What to work on:
According to the abstract on 231Pa/230Th ratios, from what location did the authors measure a core of their own?

Study text:
((

A first study from the subtropical western Atlantic, using 231Pa/230Th ratios as a kinematic proxy for deep water circulation, provided compelling evidence for a strong link between climate and the rate of Meridional Overturning Circulation (MOC) over the last deglaciation. However, these results warrant confirmation from additional locations and water depths because the interpretation of the sedimentary 231Pa/230Th ratio in terms of circulation vigor can be biased by variations in particle flux and composition. We have measured 231Pa/230Th in a core from the Iberian margin, in the Northeastern Atlantic basin, and have compared these new results to the data from the western Atlantic basin. We find that the reduction in the circulation during H1 and YD and the subsequent increases first recognized in the sediment deposited on Bermuda Rise are also evident in the eastern basin, in a totally different sedimentary regime, confirming that sedimentary 231Pa/230Th ratios record basin-wide changes in deep water circulation. However, some differences between the eastern and western records are also recognized, providing preliminary evidence to differentiate between renewal rates in the two North Atlantic basins and between shallower and deeper overturning. Our results suggest the possible existence of two sources of Glacial North Atlantic Intermediate Deep Water (GNAIW), one in the south Labrador Sea and another west of Rockall Plateau. Both sources contributed to the meridional overturning but the two had different sensitivity to meltwater from the Laurentide and the Fennoscandian ice sheets during the deglaciation. These results indicate that additional information on the geometry and strength of the ventilation of the deep Atlantic can be obtained by contrasting the evolution of sediment 231Pa/230Th in different sections of the Atlantic Ocean.

))

Information provided:

((

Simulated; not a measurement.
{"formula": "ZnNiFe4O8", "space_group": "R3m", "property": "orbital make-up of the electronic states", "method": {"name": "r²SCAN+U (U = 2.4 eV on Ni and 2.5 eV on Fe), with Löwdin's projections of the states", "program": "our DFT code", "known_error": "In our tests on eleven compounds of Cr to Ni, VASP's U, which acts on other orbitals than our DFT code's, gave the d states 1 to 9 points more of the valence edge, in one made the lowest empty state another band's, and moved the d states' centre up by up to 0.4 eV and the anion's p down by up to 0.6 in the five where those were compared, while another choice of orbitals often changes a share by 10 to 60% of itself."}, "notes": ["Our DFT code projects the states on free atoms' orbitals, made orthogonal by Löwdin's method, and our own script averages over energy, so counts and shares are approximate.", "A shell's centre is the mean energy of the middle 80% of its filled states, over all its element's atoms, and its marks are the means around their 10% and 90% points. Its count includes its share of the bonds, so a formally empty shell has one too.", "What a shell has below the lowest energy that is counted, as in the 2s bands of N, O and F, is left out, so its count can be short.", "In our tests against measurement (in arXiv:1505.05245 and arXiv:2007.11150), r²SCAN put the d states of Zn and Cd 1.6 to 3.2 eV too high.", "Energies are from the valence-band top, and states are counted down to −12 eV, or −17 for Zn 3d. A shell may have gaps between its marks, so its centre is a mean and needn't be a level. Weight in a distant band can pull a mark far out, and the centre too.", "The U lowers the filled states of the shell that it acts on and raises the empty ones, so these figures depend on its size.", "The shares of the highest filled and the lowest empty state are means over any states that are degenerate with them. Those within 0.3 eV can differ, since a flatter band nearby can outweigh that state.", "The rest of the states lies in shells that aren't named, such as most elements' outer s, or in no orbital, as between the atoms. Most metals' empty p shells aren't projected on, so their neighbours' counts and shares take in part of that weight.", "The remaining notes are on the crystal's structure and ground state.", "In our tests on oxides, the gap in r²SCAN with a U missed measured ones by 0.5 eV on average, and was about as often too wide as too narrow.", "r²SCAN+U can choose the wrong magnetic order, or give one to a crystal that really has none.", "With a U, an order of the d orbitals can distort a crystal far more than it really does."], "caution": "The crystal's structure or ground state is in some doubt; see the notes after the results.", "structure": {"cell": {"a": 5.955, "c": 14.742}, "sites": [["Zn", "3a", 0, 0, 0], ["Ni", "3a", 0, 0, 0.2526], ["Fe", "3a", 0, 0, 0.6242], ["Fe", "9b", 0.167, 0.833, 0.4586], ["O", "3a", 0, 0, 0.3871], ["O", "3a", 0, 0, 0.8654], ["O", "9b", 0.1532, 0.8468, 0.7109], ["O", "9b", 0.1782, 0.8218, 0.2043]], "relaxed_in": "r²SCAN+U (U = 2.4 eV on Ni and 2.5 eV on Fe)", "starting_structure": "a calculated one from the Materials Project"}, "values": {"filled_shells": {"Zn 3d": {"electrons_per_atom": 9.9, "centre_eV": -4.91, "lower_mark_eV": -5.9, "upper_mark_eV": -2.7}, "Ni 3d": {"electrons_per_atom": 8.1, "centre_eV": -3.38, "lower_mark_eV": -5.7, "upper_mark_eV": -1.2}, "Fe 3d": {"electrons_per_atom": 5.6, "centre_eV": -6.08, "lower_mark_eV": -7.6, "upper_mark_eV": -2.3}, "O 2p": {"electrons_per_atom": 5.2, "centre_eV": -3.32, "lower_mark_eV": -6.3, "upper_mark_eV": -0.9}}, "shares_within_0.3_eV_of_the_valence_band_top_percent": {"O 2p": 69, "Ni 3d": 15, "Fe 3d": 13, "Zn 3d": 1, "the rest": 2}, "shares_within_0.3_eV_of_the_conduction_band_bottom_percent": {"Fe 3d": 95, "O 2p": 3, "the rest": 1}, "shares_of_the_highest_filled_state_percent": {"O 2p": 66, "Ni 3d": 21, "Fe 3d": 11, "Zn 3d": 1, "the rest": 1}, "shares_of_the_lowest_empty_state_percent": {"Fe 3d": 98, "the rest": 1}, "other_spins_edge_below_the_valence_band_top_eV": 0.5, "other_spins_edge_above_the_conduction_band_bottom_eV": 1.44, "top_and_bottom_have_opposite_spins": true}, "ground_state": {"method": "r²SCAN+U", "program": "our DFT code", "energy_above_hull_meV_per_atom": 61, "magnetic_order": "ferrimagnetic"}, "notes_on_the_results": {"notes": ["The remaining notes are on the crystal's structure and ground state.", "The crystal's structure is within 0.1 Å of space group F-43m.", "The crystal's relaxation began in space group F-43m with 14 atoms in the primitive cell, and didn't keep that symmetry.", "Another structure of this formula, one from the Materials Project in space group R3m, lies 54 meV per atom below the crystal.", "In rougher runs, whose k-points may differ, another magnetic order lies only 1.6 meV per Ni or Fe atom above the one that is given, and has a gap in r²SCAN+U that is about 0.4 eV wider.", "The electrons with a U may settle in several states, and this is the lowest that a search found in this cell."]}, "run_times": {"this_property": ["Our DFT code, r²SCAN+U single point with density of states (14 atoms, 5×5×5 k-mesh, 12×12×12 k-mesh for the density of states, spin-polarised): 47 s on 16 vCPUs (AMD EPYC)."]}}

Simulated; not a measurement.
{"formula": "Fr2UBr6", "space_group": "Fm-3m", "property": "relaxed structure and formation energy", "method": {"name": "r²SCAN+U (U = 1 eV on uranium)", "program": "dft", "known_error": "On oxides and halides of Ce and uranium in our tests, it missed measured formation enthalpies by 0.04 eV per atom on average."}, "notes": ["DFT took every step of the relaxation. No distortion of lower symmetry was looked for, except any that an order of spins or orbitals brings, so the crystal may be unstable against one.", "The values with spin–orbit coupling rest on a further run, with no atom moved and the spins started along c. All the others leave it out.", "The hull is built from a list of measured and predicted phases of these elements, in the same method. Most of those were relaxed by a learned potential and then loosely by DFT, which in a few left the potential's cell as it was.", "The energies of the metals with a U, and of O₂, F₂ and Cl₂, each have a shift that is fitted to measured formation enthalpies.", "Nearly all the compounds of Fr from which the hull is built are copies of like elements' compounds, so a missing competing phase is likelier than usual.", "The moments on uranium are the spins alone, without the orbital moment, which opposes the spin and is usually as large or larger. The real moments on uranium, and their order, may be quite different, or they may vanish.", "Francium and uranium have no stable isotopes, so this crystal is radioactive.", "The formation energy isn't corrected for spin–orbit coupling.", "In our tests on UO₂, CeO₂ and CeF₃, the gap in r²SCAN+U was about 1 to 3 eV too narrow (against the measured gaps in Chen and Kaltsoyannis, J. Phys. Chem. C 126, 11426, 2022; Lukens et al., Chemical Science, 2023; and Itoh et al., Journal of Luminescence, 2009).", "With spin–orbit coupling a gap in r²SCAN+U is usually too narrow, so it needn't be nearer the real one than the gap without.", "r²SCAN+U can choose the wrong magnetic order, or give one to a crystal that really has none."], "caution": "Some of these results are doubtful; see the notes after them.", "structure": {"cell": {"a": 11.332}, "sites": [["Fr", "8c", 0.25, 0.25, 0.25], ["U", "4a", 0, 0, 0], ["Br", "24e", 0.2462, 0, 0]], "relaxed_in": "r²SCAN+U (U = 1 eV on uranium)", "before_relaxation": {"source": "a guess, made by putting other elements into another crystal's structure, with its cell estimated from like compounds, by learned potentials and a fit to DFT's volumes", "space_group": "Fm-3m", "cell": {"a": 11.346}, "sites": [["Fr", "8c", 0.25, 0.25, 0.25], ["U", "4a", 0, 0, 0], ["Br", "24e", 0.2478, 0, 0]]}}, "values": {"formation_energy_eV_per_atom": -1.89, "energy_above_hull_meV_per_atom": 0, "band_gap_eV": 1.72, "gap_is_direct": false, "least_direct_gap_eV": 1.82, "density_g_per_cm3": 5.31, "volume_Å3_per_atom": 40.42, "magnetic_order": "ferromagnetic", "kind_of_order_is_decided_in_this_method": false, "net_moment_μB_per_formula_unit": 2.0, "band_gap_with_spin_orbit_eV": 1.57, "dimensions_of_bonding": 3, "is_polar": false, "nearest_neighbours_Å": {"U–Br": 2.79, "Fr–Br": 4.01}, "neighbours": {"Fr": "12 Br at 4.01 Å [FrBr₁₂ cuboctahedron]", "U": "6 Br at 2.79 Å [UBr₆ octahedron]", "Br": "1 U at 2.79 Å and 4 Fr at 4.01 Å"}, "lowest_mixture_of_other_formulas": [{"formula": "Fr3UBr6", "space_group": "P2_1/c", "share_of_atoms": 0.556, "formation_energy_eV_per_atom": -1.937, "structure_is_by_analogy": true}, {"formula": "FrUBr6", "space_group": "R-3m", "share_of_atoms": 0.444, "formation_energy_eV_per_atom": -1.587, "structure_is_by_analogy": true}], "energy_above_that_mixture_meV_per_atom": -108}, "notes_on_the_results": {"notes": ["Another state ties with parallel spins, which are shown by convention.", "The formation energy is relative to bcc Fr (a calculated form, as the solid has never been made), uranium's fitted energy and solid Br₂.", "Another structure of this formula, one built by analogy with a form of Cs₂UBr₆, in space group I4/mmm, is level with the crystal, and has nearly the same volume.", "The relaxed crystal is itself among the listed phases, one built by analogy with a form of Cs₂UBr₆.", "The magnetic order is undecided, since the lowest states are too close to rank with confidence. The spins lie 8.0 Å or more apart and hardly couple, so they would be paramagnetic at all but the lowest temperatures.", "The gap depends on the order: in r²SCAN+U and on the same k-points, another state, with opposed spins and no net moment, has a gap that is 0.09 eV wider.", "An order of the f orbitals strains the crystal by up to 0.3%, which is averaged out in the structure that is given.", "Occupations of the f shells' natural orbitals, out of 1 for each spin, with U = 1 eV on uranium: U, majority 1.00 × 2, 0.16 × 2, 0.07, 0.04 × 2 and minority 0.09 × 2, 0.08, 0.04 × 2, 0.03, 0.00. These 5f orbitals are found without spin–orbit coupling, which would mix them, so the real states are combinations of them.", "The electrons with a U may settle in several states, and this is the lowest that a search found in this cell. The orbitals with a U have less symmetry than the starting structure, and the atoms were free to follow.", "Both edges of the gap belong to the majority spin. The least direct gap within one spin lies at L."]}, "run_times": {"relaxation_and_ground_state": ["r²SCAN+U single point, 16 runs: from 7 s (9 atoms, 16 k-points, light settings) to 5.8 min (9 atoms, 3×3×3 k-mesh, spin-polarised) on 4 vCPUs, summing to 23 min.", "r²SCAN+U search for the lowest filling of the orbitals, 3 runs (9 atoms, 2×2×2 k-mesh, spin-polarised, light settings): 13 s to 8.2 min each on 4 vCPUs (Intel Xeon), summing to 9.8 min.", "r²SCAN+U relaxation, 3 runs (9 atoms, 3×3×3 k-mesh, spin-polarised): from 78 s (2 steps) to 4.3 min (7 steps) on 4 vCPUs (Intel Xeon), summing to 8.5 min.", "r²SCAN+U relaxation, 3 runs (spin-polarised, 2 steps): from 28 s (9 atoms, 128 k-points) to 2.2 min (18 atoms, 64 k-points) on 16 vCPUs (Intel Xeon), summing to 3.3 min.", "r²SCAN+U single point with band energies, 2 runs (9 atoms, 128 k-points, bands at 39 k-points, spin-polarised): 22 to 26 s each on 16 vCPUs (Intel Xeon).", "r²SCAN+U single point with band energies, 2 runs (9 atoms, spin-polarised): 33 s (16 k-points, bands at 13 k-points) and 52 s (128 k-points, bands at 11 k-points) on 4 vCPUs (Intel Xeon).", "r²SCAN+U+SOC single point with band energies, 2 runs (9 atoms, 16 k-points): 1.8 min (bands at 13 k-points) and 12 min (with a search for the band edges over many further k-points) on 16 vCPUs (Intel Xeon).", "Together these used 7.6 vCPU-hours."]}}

))

Response area:
The Iberian margin, in the Northeastern Atlantic basin.